The Numerical Investigation of hydraulic condition on flip bucket spillways and effect of inlet flow and shape on it

Introduction
Since beginning of the dam construction industry, one of the challenges that engineers have always been involved with, is how to reduce the enormous energy of water when it overflows from dams for which, many plans and ideas have been presented so far. One of these ideas is to utilize the energy dissipater structures among which, the flip buckets are well-known. Since the flip bucket is one of the most important components of a dam, whose destruction disrupts the normal performance of the dam, the engineers have always tried to enhance the efficiency of this component by investigating into the hydraulic conditions such as pressure, depth and velocity. Accordingly, it is of paramount significance to comprehensively study the hydraulic performance and condition of the flip buckets
Methodology
In this study, behavior of the fluid in the flip bucket of a dam has been modeled using Flow-3D software. The obtained results in Froude number, were compared with the data derived from an existing physical model. After determining the error percentage and selecting the turbulence model etc., using the continuity and motion equations in the fluid dynamics and finite volume method, a model was built and through a trial-and-error process, Froude numbers ranging from, 2 to 7 were chosen. The results pertained to the velocity, static pressure and depth were captured and compared with geometric characteristics of the bucket and incoming flow condition. To efficiently employ the results, the produced graphs were normalized using a similitude analysis. The comparisons have been made with the non-dimensional ratios of Froude number and x/r (x: distance from the bucket and r: bucket radius) in the middle as well as right and left sides
Results and Discussion
In order to choose the turbulence model (K-ε, K-ω and RNG turbulence models were used to compare the results of various models according to previous studies), after analyzing and optimizing the computational error between the numerical and the physical models, the k-ε model with the minimum rate of error was selected as the best practice. It needs to be noted that the error rate of pressure, velocity and depth are 1.52%, 1.5% and 1.58%, respectively. The results indicated that the velocity changes along the length of the bucket, generally have a slight increasing trend and reach their maximum value at the end of the bucket. In addition, velocity changes have an inverse trend as the Froude number increase.

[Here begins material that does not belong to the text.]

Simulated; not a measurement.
{"formula": "La2MgTiO6", "space_group": "P2_1/c", "property": "point defect", "of": {"defect": "Mn on Mg's site"}, "method": {"name": "HSE06 supercell at one k-point, with the atoms held where r²SCAN left them after a search in PBEsol, and corrected for its size", "program": "VASP 6.6.1, with our DFT code for the band gap and the permittivities, and pydefect 0.10.1 for the correction", "known_error": "Twelve levels of V to Ni in five semiconductors, none an oxide or halide, lay 0.2 eV too near the valence band on average and up to 0.75."}, "notes": ["Charges from +5 to −1 were calculated, in a supercell of 80 atoms whose images lie 11.1 Å apart. There, at one mean-value k-point, away from Γ, VASP relaxed 37 defect structures with PBEsol, and then, with r²SCAN, the best at each charge that the defect held. A relaxation stops, often at its first step in the second functional, once it is predicted to gain under 4 meV more in the first or 8 meV in the second, and that gain is counted. One that runs out of steps may have up to 50 meV left. The size correction (after Kumagai and Oba) uses a static permittivity of 30 to 33 by axis.", "Only the nearest neighbours are listed, so longer bonds may be left out.", "In such a compound of Ti, HSE06's gap may be too wide as well as too narrow, and the levels' depths err with it.", "The remaining notes are on the crystal's structure and ground state.", "In a wide-gap oxide of Ti, V, Nb, Ta, Mo or W, the gap in r²SCAN is typically 0 to 15% below the measured edge of absorption, by our tests."], "caution": "Some of these results are doubtful; see the notes after them.", "values": {"host_band_gap_eV": 4.94, "stable_charges": null, "transition_levels": [{"charges": "+2/+1", "above_valence_band_eV": 2.2, "below_conduction_band_eV": 2.74}, {"charges": "+1/0", "above_valence_band_eV": 2.74, "below_conduction_band_eV": 2.2}, {"charges": "0/-1", "above_valence_band_eV": null, "below_conduction_band_eV": null}]}, "structure": {"cell": {"a": 5.559, "b": 5.587, "c": 9.624, "beta": 125.19}, "sites": [["La", "4e", 0.2562, 0.032, 0.7495], ["Mg", "2a", 0, 0, 0], ["Ti", "2d", 0.5, 0, 0.5], ["O", "4e", 0.1795, 0.0172, 0.257], ["O", "4e", 0.2635, 0.7087, 0.0404], ["O", "4e", 0.3341, 0.2212, 0.0421]], "relaxed_in": "r²SCAN", "starting_structure": "a measured one from the Crystallography Open Database"}, "ground_state": {"method": "r²SCAN", "program": "our DFT code", "energy_above_hull_meV_per_atom": 0, "magnetic_order": "none"}, "notes_on_the_results": {"notes": ["VASP then ran HSE06 on six of the defect's structures and on the perfect cell, with the atoms held. Those are the states that were stable in r²SCAN or might become so, with any other spin that lay lowest in PBEsol but that neither of the two could hold, and the hybrid hasn't tested any other charge. The valence-band top is the perfect cell's highest level, moved by r²SCAN's step from its k-point to the true top, and the gap of 4.9 eV is HSE06's by our DFT code.", "The study in r²SCAN has these doubts. At a charge of −1, but for the move of the conduction-band bottom to HSE06's, electrons are bound hardly more deeply than in the perfect crystal, if at all, and may lie on the host. So that charge isn't counted. Whether a charge more negative than 0 is stable isn't known, since that turns on an energy that this method can't give. The hybrid ran only on its structures, so a level beside a charge of −1 isn't settled here either.", "As the Fermi level rises through the gap, the defect's charge seems to go from +2 to +1, then 0, then −1. (+2/+1) lies 2.20 eV above the valence-band top and 2.74 eV below the conduction-band bottom. (+1/0) lies 2.74 eV above the valence-band top and 2.20 eV below the conduction-band bottom. (0/−1) isn't settled, and came out 4.74 eV above the valence-band top and 0.20 eV below the conduction-band bottom.", "Counting from the valence-band top, the study from r²SCAN's energies, in the same gap, has (+5/+2) unsettled at 0.15 eV; (+2/+1) at 2.80 eV; (+1/0) at 3.09 eV; (0/−1) at 4.46 eV. Not all of that study's levels are settled.", "At a charge of +2, with three unpaired electrons and 97% of the atoms' spin on one Mn, it has 6 O at 1.93 Å, where Mg had 6 O at 2.07 Å. At a charge of +1, with four unpaired electrons and 95% of the atoms' spin on one Mn, it has 6 O at 1.92 to 2.08 Å, where Mg had 6 O at 2.07 Å. At a charge of 0, with five unpaired electrons and 94% of the atoms' spin on one Mn, it has 6 O at 2.11 Å, where Mg had 6 O at 2.07 Å. At a charge of −1, with four unpaired electrons and 81% of the atoms' spin on one Mn, it has 6 O at 2.11 Å, where Mg had 6 O at 2.07 Å.", "In HSE06 some of the charge is in a band at a charge of +3, so that state is left out.", "At a charge of −1, HSE06 leaves a force of 0.9 eV/Å, net of any in the perfect cell, on an atom, so that state might gain up to some tenths of an eV by relaxing.", "Where Mn has a partly filled d or f shell, its levels are less sure, since its structures and spins come from semilocal functionals, and a hybrid too can misplace such a shell. Not every starting structure settled in the search for a distortion that traps an electron at a charge of +5, so a lower state at a charge of +4 may have been missed."]}, "run_times": {"this_property": ["Our DFT code, r²SCAN single point (20 atoms, 36 k-points): 18 s on 4 vCPUs (AMD EPYC).", "Our DFT code, HSE06 single point with band energies (20 atoms, 24 k-points, bands at 3 k-points): 62 s on 16 vCPUs (AMD EPYC).", "Our DFT code, r²SCAN single point with band energies (20 atoms, 72 k-points, bands at 4 k-points): 31 s on 4 vCPUs (AMD EPYC).", "Our DFT code, r²SCAN DFPT Γ-point phonons, permittivity and Born charges with their ground state (20 atoms, 36 k-points, further k-points of its own for the field's response): 52 s on 16 vCPUs (AMD EPYC).", "pydefect, finite-size charge corrections, 43 runs: 2 to 4 s each on 4 vCPUs, summing to 1.9 min.", "Its runs, timed or not, include those on the perfect crystal, and the semilocal search for the defect's structures."]}}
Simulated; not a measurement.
{"formula": "RbTlCeCl6", "space_group": "P-31c", "property": "refractive index and optical absorption", "method": {"name": "r²SCAN+rVV10 by independent particles, moved to HSE06's gap, without excitons, local fields, phonons or spin–orbit coupling", "program": "dft", "known_error": "In our tests on 54 crystals with direct gaps over 1.2 eV, it missed the refractive index measured below the gap by 3% on average, while Abbe numbers were about a quarter too high, and absorption near the edge was often only half the measured."}, "notes": ["If p, d or f levels of Tl form a band edge, spin–orbit coupling mixes them, which can brighten a weak or forbidden transition, though not one that parity forbids. r²SCAN+rVV10 misplaces the f levels of Ce, so the transitions from or to them are unreliable.", "The onsets share the error of HSE06's gap. In our three tests on gaps that end in an empty f level, HSE06 without spin–orbit coupling lay 0 to 1.1 eV above the measured optical gap.", "In our tests on five halides of Tl or Pb, HSE06's gap with the coupling was 0.4 to 1.0 eV narrower than the measured one.", "The remaining notes are on the crystal's structure and ground state.", "Without spin–orbit coupling, the gap in r²SCAN+rVV10 of a halide of Tl or Pb is typically about 10% too narrow."], "caution": "Some of these results are doubtful; see the notes after them.", "structure": {"cell": {"a": 7.919, "c": 11.244}, "sites": [["Rb", "2c", "1/3", "2/3", 0.25], ["Tl", "2b", 0, 0, 0], ["Ce", "2d", "2/3", "1/3", 0.25], ["Cl", "12i", 0.0615, 0.3882, 0.6192]], "relaxed_in": "r²SCAN+rVV10", "starting_structure": "a calculated one from the Alexandria database"}, "values": {"refractive_index_at_long_wavelengths": 1.83, "electronic_permittivity": 3.35, "refractive_index_at_589_nm": 1.94, "refractive_index_at_589_nm_by_polarisation": {"across c": 1.96, "along c": 1.9}, "birefringence_at_long_wavelengths": 0.05, "birefringence_at_589_nm": 0.059, "abbe_number": null, "onset_of_direct_absorption_at_1_per_μm_eV": 2.63, "onset_above_band_gap_eV": 0.24, "onset_of_direct_absorption_at_10_per_μm_eV": 2.9, "direct_absorption_at_589_nm_per_μm": 0, "efficiency_of_an_ideal_solar_cell_0.5_μm_thick_by_direct_absorption_percent": 9.0}, "ground_state": {"method": "r²SCAN+rVV10", "program": "dft", "energy_above_hull_meV_per_atom": 57, "magnetic_order": "none"}, "notes_on_the_results": {"notes": ["Every transition is moved up by 1.14 eV, which makes the least direct gap 2.39 eV, as in HSE06. That is also its band gap.", "The transition across r²SCAN+rVV10's least direct gap, at Γ, is forbidden or nearly so: its Kane energy 2|p|²/m is under 0.01 eV. No transition at that point up to 3.0 eV higher has a mean Kane energy of 1 eV.", "The polarisations' onsets lie close together: their spread, from where one reaches 1 per μm to where all do, is 0.06 eV.", "Up to 9 eV, the mean ε₂, smoothed by 0.1 eV, has peaks of 2.2 at 3.1 eV, 1.6 at 5.3 eV, 2.0 at 6.6 eV and 4.8 at 7.7 eV.", "The mean index rises by 0.1666 from 656 to 486 nm, for an Abbe number of 5.7, which doesn't count, since the crystal absorbs at or near those wavelengths.", "Sunlight (AM1.5G) offers 7.6 mA/cm² above the band gap of 2.39 eV, of which a film 500 nm thick on a mirror, with no reflection at its front, absorbs 4.7. With only the radiative loss of a perfect absorber with that gap, a film's efficiency would be 9.0%.", "Spin–orbit coupling, which is left out, narrows the least direct gap by 0.13 eV, and may move the onsets by as much."]}, "run_times": {"this_property": ["HSE06 single point (18 atoms, 24 k-points): 37 s on 32 vCPUs (AMD EPYC).", "r²SCAN+rVV10 single point with independent-particle optics (18 atoms, 24 k-points, 205 bands, k·p interpolation between the k-points): 58 s on 4 vCPUs (AMD EPYC).", "r²SCAN+rVV10 single point with independent-particle optics (18 atoms, 24 k-points, 1 k-point for the optics, 54 empty bands): 42 s on 4 vCPUs (AMD EPYC).", "Together these used 26 vCPU-minutes."]}}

Moreover, it was observed that the depth changes are almost constant along length of the bucket and reach their minimum value at the end and decrease with the depth as the Froude number increases. Pressure changes also have a decreasing trend along the length of the bucket and also, decrease with increase in the Froude number. The situation of the above parameters in the sides is generally similar to the middle axis, but with a greater intensity
Conclusion
It can be generally stated that the most vulnerable zone of the flip bucket is where 0.1<x/r<0.3 (i.e., the region where flow runs backs to the top) in great Froude numbers. This zone is the critical area of the bucket structure due to the decrease in pressure, both in terms of the possibility of cavitations and increasing velocities. Furthermore, it was found that rate of vulnerability in the sides is greater than the middle. Moreover, range of the pre-final Froude numbers of the flow passing through to the bucket, is the turning point of the flow hydraulic condition that needs to be considered while designing this structure.